Vision-aligned Latent Reasoning for Multi-modal Large Language Model
AI 摘要
VaLR通过动态生成视觉对齐的潜在token,提升MLLM在多步推理中的视觉信息保持能力。
主要贡献
- 提出Vision-aligned Latent Reasoning (VaLR)框架
- VaLR通过对齐MLLM中间嵌入与视觉编码器嵌入来保持视觉知识
- VaLR在长上下文理解和精确视觉感知任务上显著优于现有方法
方法论
VaLR在每次CoT推理步骤前,动态生成视觉对齐的潜在token,并训练其与视觉编码器嵌入对齐,以保留视觉知识。
原文摘要
Despite recent advancements in Multi-modal Large Language Models (MLLMs) on diverse understanding tasks, these models struggle to solve problems which require extensive multi-step reasoning.

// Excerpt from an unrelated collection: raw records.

S2, an ordered state, as partly relaxed in r²SCAN+rVV10 with no U, in fractional coordinates:
P1; a 3.499, b 12.121, c 23.018, α 77.2, β 89.9, γ 90.0
Fe 0.125 0.173 0.615
Fe 0.126 0.252 0.363
Fe 0.626 0.217 0.512
Fe 0.123 0.671 0.619
Fe 0.124 0.751 0.365
Fe 0.623 0.713 0.515
Si 0.122 0.803 0.962
Si 0.623 0.640 0.756
Si 0.121 0.374 0.072
Si 0.626 0.050 0.292
Si 0.122 0.304 0.957
Si 0.623 0.121 0.759
Si 0.120 0.872 0.076
Si 0.625 0.551 0.291
Se 0.121 0.979 0.981
Se 0.623 0.810 0.594
Se 0.126 0.131 0.232
Se 0.123 0.761 0.756
Se 0.626 0.094 0.383
Se 0.624 0.050 0.676
Se 0.621 0.407 0.130
Se 0.123 0.825 0.454
Se 0.622 0.771 0.904
Se 0.126 0.078 0.534
Se 0.625 0.861 0.298
Se 0.121 0.198 0.053
Se 0.123 0.056 0.820
Se 0.122 0.481 0.977
Se 0.625 0.313 0.592
Se 0.125 0.632 0.232
Se 0.624 0.594 0.383
Se 0.623 0.547 0.681
Se 0.620 0.906 0.134
Se 0.126 0.330 0.452
Se 0.622 0.270 0.900
Se 0.123 0.574 0.537
Se 0.626 0.362 0.296
Se 0.121 0.696 0.057
F 0.623 0.255 0.741
F 0.625 0.546 0.817
Fe has 5 Se at 2.38–2.55 Å; Si has 4 Se/F at 1.59–2.30 Å.
By those neighbours, the Fe polyhedra share corners and edges with one another and form chains; the Si polyhedra share corners and edges with one another and form chains. All the bonds between cations and anions together form chains and sheets.

A calculation below may use another cell or other axes, or relax the structure again.

## Magnetism of Fe3Si4Se12F, polymorph S2

These runs look for the magnetic ground state. They fix a Hubbard U, try several fillings of the open shells, and go on to compare spin orders where there are any to compare.

Starting structure, polymorph S2, from a relaxation in r²SCAN+rVV10 that didn't meet its tolerances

This is primarily due to the progressive dilution of visual information during long-context generation, which hinders their ability to fully exploit test-time scaling. To address this issue, we introduce Vision-aligned Latent Reasoning (VaLR), a simple, yet effective reasoning framework that dynamically generates vision-aligned latent tokens before each Chain of Thought reasoning step, guiding the model to reason based on perceptual cues in the latent space. Specifically, VaLR is trained to preserve visual knowledge during reasoning by aligning intermediate embeddings of MLLM with those from vision encoders. Empirical results demonstrate that VaLR consistently outperforms existing approaches across a wide range of benchmarks requiring long-context understanding or precise visual perception, while exhibiting test-time scaling behavior not observed in prior MLLMs. In particular, VaLR improves the performance significantly from 33.0% to 52.9% on VSI-Bench, achieving a 19.9%p gain over Qwen2.5-VL.